Escarole and Meatball Soup
Simmer herbed meatballs with escarole and kidney beans for a soothing soup. Stir in some of our Parsley-Walnut Pesto for added flavor.
- Total Time:
- Servings: 4
Photography: Beatriz Da Costa
Source: Martha Stewart Living, December 2005
- 2 slices white bread, crusts removed
- 1/4 cup whole milk
- 1/2 pound ground pork
- 1/2 pound ground beef
- 1/3 cup finely chopped onion
- 1 garlic clove, minced
- 1/4 cup dried currants
- 2 tablespoons fresh oregano, finely chopped
- Coarse salt and freshly ground pepper
- 1 tablespoon extra-virgin olive oil
- 4 cups homemade or low-sodium store-bought chicken stock
- 1 head escarole (about 6 ounces), cut into 1/2-inch pieces
- 1 can (15 ounces) kidney beans, rinsed
- 1 small dried chile pepper, crumbled
Soak bread with milk in a small bowl for 2 minutes. Squeeze excess moisture from bread, and tear into small pieces. Stir meats, soaked bread, onion, garlic, currants, and oregano in a large bowl until well mixed; season with salt and pepper. Roll into 1 1/4-inch balls.

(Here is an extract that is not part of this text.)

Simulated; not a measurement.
{"formula": "C13H15ClMoO3", "space_group": "P-1", "property": "electric field gradients and quadrupole couplings", "method": {"name": "r²SCAN+rVV10", "program": "dft", "known_error": "In our tests on 74 crystals, 83 quadrupole couplings of various elements lay typically 10% from the measured ones, and within 25% four times in five, though small ones can be far off."}, "notes": ["The gradients are for atoms at rest. Vzz is the tensor's principal value of largest size. A coupling is the size of eQVzz/h, for the isotope's tabulated quadrupole moment Q (Stone, IAEA, INDC(NDS)-0833, 2021). A site's number counts its element's sites in the structure's order.", "Our tests had no ²H. Where water or a CH₃, NH₃ or NH₄ group turns, a measured coupling is an average, and can be far smaller.", "The remaining notes are on the crystal's structure and ground state.", "In a crystal of molecules, the gap in r²SCAN+rVV10 was typically 35 to 45% narrower than by G₀W₀ in our tests."], "caution": "Some of these results are doubtful; see the notes after them.", "values": {"sites": {"Mo": {"Vzz_1e21_V_per_m2": -10.6, "asymmetry": 0.8, "isotope": "95Mo", "quadrupole_coupling_size_MHz": 5.63, "highest_NQR_line_MHz": 1.54}, "H1": {"Vzz_1e21_V_per_m2": 2.8, "asymmetry": 0.04, "isotope": "2H", "quadrupole_coupling_size_MHz": 0.194, "highest_NQR_line_MHz": 0.147}, "H2": {"Vzz_1e21_V_per_m2": 2.76, "asymmetry": 0.04, "isotope": "2H", "quadrupole_coupling_size_MHz": 0.191, "highest_NQR_line_MHz": 0.145}, "H3": {"Vzz_1e21_V_per_m2": 2.77, "asymmetry": 0.04, "isotope": "2H", "quadrupole_coupling_size_MHz": 0.191, "highest_NQR_line_MHz": 0.145}, "H4": {"Vzz_1e21_V_per_m2": 2.83, "asymmetry": 0.03, "isotope": "2H", "quadrupole_coupling_size_MHz": 0.195, "highest_NQR_line_MHz": 0.148}, "H5": {"Vzz_1e21_V_per_m2": 2.78, "asymmetry": 0.03, "isotope": "2H", "quadrupole_coupling_size_MHz": 0.192, "highest_NQR_line_MHz": 0.146}, "H6": {"Vzz_1e21_V_per_m2": 2.73, "asymmetry": 0.04, "isotope": "2H", "quadrupole_coupling_size_MHz": 0.189, "highest_NQR_line_MHz": 0.144}, "H7": {"Vzz_1e21_V_per_m2": 2.75, "asymmetry": 0.02, "isotope": "2H", "quadrupole_coupling_size_MHz": 0.19, "highest_NQR_line_MHz": 0.143}, "H8": {"Vzz_1e21_V_per_m2": 2.79, "asymmetry": 0.04, "isotope": "2H", "quadrupole_coupling_size_MHz": 0.193, "highest_NQR_line_MHz": 0.146}, "H9": {"Vzz_1e21_V_per_m2": 2.78, "asymmetry": 0.03, "isotope": "2H", "quadrupole_coupling_size_MHz": 0.192, "highest_NQR_line_MHz": 0.146}, "H10": {"Vzz_1e21_V_per_m2": 2.77, "asymmetry": 0.03, "isotope": "2H", "quadrupole_coupling_size_MHz": 0.192, "highest_NQR_line_MHz": 0.145}, "H11": {"Vzz_1e21_V_per_m2": 2.83, "asymmetry": 0.03, "isotope": "2H", "quadrupole_coupling_size_MHz": 0.196, "highest_NQR_line_MHz": 0.148}, "H12": {"Vzz_1e21_V_per_m2": 2.82, "asymmetry": 0.04, "isotope": "2H", "quadrupole_coupling_size_MHz": 0.195, "highest_NQR_line_MHz": 0.148}, "H13": {"Vzz_1e21_V_per_m2": 2.82, "asymmetry": 0.04, "isotope": "2H", "quadrupole_coupling_size_MHz": 0.195, "highest_NQR_line_MHz": 0.148}, "H14": {"Vzz_1e21_V_per_m2": 2.75, "asymmetry": 0.02, "isotope": "2H", "quadrupole_coupling_size_MHz": 0.19, "highest_NQR_line_MHz": 0.143}, "H15": {"Vzz_1e21_V_per_m2": 2.77, "asymmetry": 0.03, "isotope": "2H", "quadrupole_coupling_size_MHz": 0.191, "highest_NQR_line_MHz": 0.145}, "C1": {"Vzz_1e21_V_per_m2": -6.09, "asymmetry": 0.07}, "C2": {"Vzz_1e21_V_per_m2": -6.61, "asymmetry": 0.16}, "C3": {"Vzz_1e21_V_per_m2": 1.15, "asymmetry": 0.24}, "C4": {"Vzz_1e21_V_per_m2": -6.58, "asymmetry": 0.15}, "C5": {"Vzz_1e21_V_per_m2": 2.68, "asymmetry": 0.08}, "C6": {"Vzz_1e21_V_per_m2": 1.04, "asymmetry": 0.48}, "C7": {"Vzz_1e21_V_per_m2": 2.69, "asymmetry": 0.12}, "C8": {"Vzz_1e21_V_per_m2": 3.24, "asymmetry": 0.13}, "C9": {"Vzz_1e21_V_per_m2": 1.06, "asymmetry": 0.45}, "C10": {"Vzz_1e21_V_per_m2": 2.64, "asymmetry": 0.05}, "C11": {"Vzz_1e21_V_per_m2": 1.01, "asymmetry": 0.12}, "C12": {"Vzz_1e21_V_per_m2": 2.35, "asymmetry": 0.14}, "C13": {"Vzz_1e21_V_per_m2": 0.92, "asymmetry": 0.41}, "O1": {"Vzz_1e21_V_per_m2": -1.53, "asymmetry": 0.99, "isotope": "17O", "quadrupole_coupling_size_MHz": 0.949, "highest_NQR_line_MHz": 0.251}, "O2": {"Vzz_1e21_V_per_m2": 1.27, "asymmetry": 0.88, "isotope": "17O", "quadrupole_coupling_size_MHz": 0.786, "highest_NQR_line_MHz": 0.212}, "O3": {"Vzz_1e21_V_per_m2": 1.43, "asymmetry": 0.98, "isotope": "17O", "quadrupole_coupling_size_MHz": 0.887, "highest_NQR_line_MHz": 0.236}, "Cl": {"Vzz_1e21_V_per_m2": 18.3, "asymmetry": 0.08, "Vzz_axis": "towards a neighbouring Mo", "isotope": "35Cl", "quadrupole_coupling_size_MHz": 36.2, "highest_NQR_line_MHz": 18.1}}}, "structure": {"cell": {"a": 6.666, "b": 8.034, "c": 14.298, "alpha": 101, "beta": 93.98, "gamma": 114.25}, "sites": [["Mo", "2i", 0.0705, 0.0572, 0.2622], ["H", "2i", -0.0031, 0.606, 0.1196], ["H", "2i", 0.0374, 0.7409, 0.032], ["H", "2i", 0.1236, 0.6092, 0.2711], ["H", "2i", 0.2168, 0.7626, 0.3878], ["H", "2i", 0.2355, 0.6604, 0.0645], ["H", "2i", 0.23, 0.0273, 0.0062], ["H", "2i", 0.2628, 0.5556, 0.7601], ["H", "2i", 0.3341, 0.2657, 0.0711], ["H", "2i", 0.3249, 0.8581, 0.5649], ["H", "2i", 0.4083, 0.7185, 0.3206], ["H", "2i", 0.412, 0.0929, 0.47], ["H", "2i", 0.3833, 0.5155, 0.6568], ["H", "2i", 0.4232, 0.6839, 0.5492], ["H", "2i", 0.5201, 0.1639, 0.0459], ["H", "2i", 0.4874, 0.4716, 0.2279], ["C", "2i", 0.0621, 0.0757, 0.6396], ["C", "2i", 0.0717, 0.2674, 0.3633], ["C", "2i", 0.121, 0.7159, 0.0924], ["C", "2i", 0.2283, 0.1323, 0.8107], ["C", "2i", 0.2447, 0.892, 0.1702], ["C", "2i", 0.2563, 0.7398, 0.3151], ["C", "2i", 0.2944, 0.9022, 0.2711], ["C", "2i", 0.3441, 0.0786, 0.1578], ["C", "2i", 0.3548, 0.1364, 0.065], ["C", "2i", 0.4233, 0.0965, 0.3206], ["C", "2i", 0.4208, 0.5866, 0.7331], ["C", "2i", 0.4495, 0.2063, 0.2509], ["C", "2i", 0.4742, 0.8342, 0.5753], ["O", "2i", 0.0865, 0.392, 0.4228], ["O", "2i", 0.1443, 0.1557, 0.5831], ["O", "2i", 0.3897, 0.2523, 0.8562], ["Cl", "2i", 0.0206, 0.7503, 0.8388]], "relaxed_in": "r²SCAN+rVV10", "starting_structure": "a measured one from the Crystallography Open Database"}, "ground_state": {"method": "r²SCAN+rVV10", "program": "dft", "energy_above_hull_meV_per_atom": 171, "magnetic_order": "none"}, "notes_on_the_results": {"notes": ["By Löwdin's projections, Cl's p orbital along the axis of Vzz holds 1.64 electrons, and the two across it 1.94 each on average. These counts move charge from anions to cations, so they compare only between sites with like neighbours, and to about 0.03 electron. In our tests such counts followed large changes of a gradient, but not always those of about 10%.", "Where the asymmetry is near 1, Vzz's sign and axis say little.", "The remaining notes are on the crystal's structure and ground state.", "Its volume ends 5% smaller than in the measured structure from which it began. The calculation leaves out thermal and zero-point expansion."]}, "run_times": {"this_property": ["r²SCAN+rVV10 single point with electric field gradients (66 atoms, 72 k-points): 51 s on 16 vCPUs (Intel Xeon).", "r²SCAN+rVV10 single point (66 atoms, 72 k-points): 35 s on 16 vCPUs (AMD EPYC).", "Together these used 23 vCPU-minutes."]}}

Heat oil in a medium saute pan over medium heat. Cook meatballs, turning often, until browned and cooked through, 12 minutes.
Bring stock to a boil in a medium pan. Reduce heat to medium-low. Add meatballs, escarole, beans, and chile; cook until heated through, about 5 minutes. Season with salt and pepper.